How revenue is recognized, how assets are valued, and how provisions are estimated
For the new reporting period, ASIC will continue its focus on areas that involve significant professional judgment, including how revenue is recognized, how assets are valued, and how provisions are estimated. The regulator flagged that preparers should be especially cautious in light of recent volatility in capital markets.
Audit supervision will also intensify, with the regulator reviewing a greater number of audit files. ASIC will select audits where changes were made to financial information or where material misstatement risk is suspected. Some files will be selected randomly, including across entities that fall within its regulated population.
The regulator is extending its review of registerable superannuation entities (RSEs), which for the first time were required to submit audited financial reports in 2024. Roughly half of the initial filings have already been reviewed. In 2025–26, ASIC will examine the remaining filings and a selection of related audit files. Particular attention will be given to how investment portfolios are measured and disclosed, along with transparency in marketing and advertising expenses.
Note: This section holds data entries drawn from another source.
Formula & Symmetry & System & Method & Result \\
\hline
Fe3Co3Sn4BrCl & No. 139 & - & ML-r2SCAN & largest on-site spin moment (sphere-integrated) 2.66 Bohr magnetons \\
Zr5Al3O & No. 193 & - & ML-r2SCAN & density of states at the Fermi energy 0.602 per eV per atom \\
Sc3Ga3Si2Sn & No. 71 & - & ML-r2SCAN & imaginary part of the interband dielectric function at 1.5 eV 32.1 \\
Na3BTe3 & No. 15 & (11-1) surface, from the bulk band edges & ML-HSE06 & conduction band minimum below the vacuum level 2.53 eV \\
CaHf4Zn3B6Ir11 & No. 123 & - & ML-r2SCAN & density of states at the Fermi level with spin-orbit coupling 0.198 per eV per atom \\
Mg5Zn6In9Sn15 & No. 115 & - & ML-r2SCAN & mean sound velocity vm 1.67 km s⁻¹ \\
Ga7Te10 & No. 155 & - & ML-r²SCAN+rVV10 & lattice vibrational free energy at 200 K -11.6 meV atom⁻¹ \\
Be2MoO4(SO3) & No. 4 & - & ML-r2SCAN & optical refractive index 1.73 \\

{"formula": "amorphous La38Si27Ta28Rh7 oxide", "xc": "ML-r²SCAN", "remark": "a learned potential made the glass", "estimated gap with tail states [eV]": 3.73}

Values estimated by a neural network.

With ML-r2SCAN, we obtain for PdPbBi (I4mm) an absorption of a small sphere in water (400 to 700 nm) of 13.2 μm²/μm³.
Calculations on Nb2Mo8Mn (C2/m) with ML-r2SCAN yield an absorption of a small sphere in water (400 to 700 nm) of 9.6 μm²/μm³.
With ML-r2SCAN, we obtain for La2FeN4 (Ibam) an absorption of a small sphere in water (400 to 700 nm) of 14.8 μm²/μm³.
With ML-r2SCAN, we obtain for Y4Rh2Au (R-3m) an absorption of a small sphere in water (400 to 700 nm) of 22.9 μm²/μm³.
With ML-r2SCAN, we obtain for Nb6WV (Amm2) an absorption of a small sphere in water (400 to 700 nm) of 12.5 μm²/μm³.
Calculations on IrSr4 (P2/c) with ML-r2SCAN yield an absorption of a small sphere in water (400 to 700 nm) of 40.7 μm²/μm³.
Calculations on AgZn5Cd2 (Pbam) with ML-r2SCAN yield an absorption of a small sphere in water (400 to 700 nm) of 7.35 μm²/μm³.
With ML-r2SCAN, we obtain for Gd3In11 (Immm) an absorption of a small sphere in water (400 to 700 nm) of 11.0 μm²/μm³.
With ML-r2SCAN, we obtain for Ti3Au2Zn3 (P-62m) an absorption of a small sphere in water (400 to 700 nm) of 17.3 μm²/μm³.
With ML-r2SCAN, we obtain for Pd5ZnSi (P4/mmm) an absorption of a small sphere in water (400 to 700 nm) of 17.0 μm²/μm³.
With ML-r2SCAN+rVV10, we obtain for Y4As3Se (Cmmm) an absorption of a small sphere in water (400 to 700 nm) of 9.6 μm²/μm³.
With ML-r2SCAN, we obtain for Cu6AgTl5 (Immm) an absorption of a small sphere in water (400 to 700 nm) of 15.0 μm²/μm³.
With ML-r2SCAN, we obtain for SmRu3B2 (P1) an absorption of a small sphere in water (400 to 700 nm) of 13.7 μm²/μm³.
With ML-r2SCAN, we obtain for Ba6Ru2Bi (C2/m) an absorption of a small sphere in water (400 to 700 nm) of 17.1 μm²/μm³.
Calculations on AlGa4Rh3Au2 (Fmm2) with ML-r2SCAN yield an absorption of a small sphere in water (400 to 700 nm) of 15.7 μm²/μm³.
With ML-r2SCAN, we obtain for La2AgPt3 (Fmmm) an absorption of a small sphere in water (400 to 700 nm) of 12.5 μm²/μm³.
With ML-r2SCAN, we obtain for Ca2NiBe4Ge2 (P-62m) an absorption of a small sphere in water (400 to 700 nm) of 18.0 μm²/μm³.
With ML-r2SCAN, we obtain for Sc3Zn4Al (P4/mmm) an absorption of a small sphere in water (400 to 700 nm) of 16.0 μm²/μm³.
Calculations on Sc6FeCuMo8 (Amm2) with ML-r2SCAN yield an absorption of a small sphere in water (400 to 700 nm) of 12.6 μm²/μm³.
With ML-r2SCAN, we obtain for Zr3Sc3Al2Au14 (P4/mmm) an absorption of a small sphere in water (400 to 700 nm) of 16.8 μm²/μm³.
Calculations on RhZn13 (C2/m) with ML-r2SCAN yield an absorption of a small sphere in water (400 to 700 nm) of 8.81 μm²/μm³.
With ML-r2SCAN, we obtain for YAu2Si (Pnma) an absorption of a small sphere in water (400 to 700 nm) of 13.2 μm²/μm³.
Calculations on B3Ir4Pd24Rh8 (I-42m) with ML-r2SCAN yield an absorption of a small sphere in water (400 to 700 nm) of 12.4 μm²/μm³.
Calculations on Mg2RhIr6 (Amm2) with ML-r2SCAN yield an absorption of a small sphere in water (400 to 700 nm) of 9.8 μm²/μm³.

Surveillance also continues for companies that were formerly exempt from lodging financial reports under the “grandfathered entities” provision, which was removed in 2022. ASIC noted that some entities have yet to comply and confirmed it would follow up with companies that failed to meet their obligations. Ms O’Rourke added, “Many of these previously grandfathered entities are large companies and should be lodging financial reports. If the auditor is aware that a company is not complying with its lodgement obligations, they should inform ASIC through the appropriate channels.”
Sustainability disclosures will be another area of active supervision. Starting January 2025, Group 1 entities meeting specific thresholds must report under the AASB S2 climate-related disclosure standards. ASIC expects impacted companies to begin preparations immediately if they haven’t already. The regulator will review initial disclosures with December 2025 year-ends and share its findings publicly. ASIC said it would adopt a measured approach during the early implementation phase but stressed the importance of compliance.
Auditor independence and conflict-of-interest oversight will also remain a key enforcement theme. ASIC is conducting large-scale reviews and expects to publish results later in 2025. According to the Commission, nearly 50 auditors are currently under detailed review based on a screening of more than 100 engagements.
The Commission is also updating its guidance for public companies. Information Sheet 284 now includes changes related to the disclosure of tax residency in consolidated entity statements. The revision reflects recent legislative clarifications and is applicable to financial years beginning on or after 1 July 2024.
ASIC’s surveillance activities cover publicly listed companies, large proprietary entities, grandfathered firms, and regulated superannuation funds. These programs are intended to ensure compliance with financial reporting standards and legislative requirements, and the 2025–26 agenda will build on insights from its previous cycle as detailed in Report 799, released in October 2024.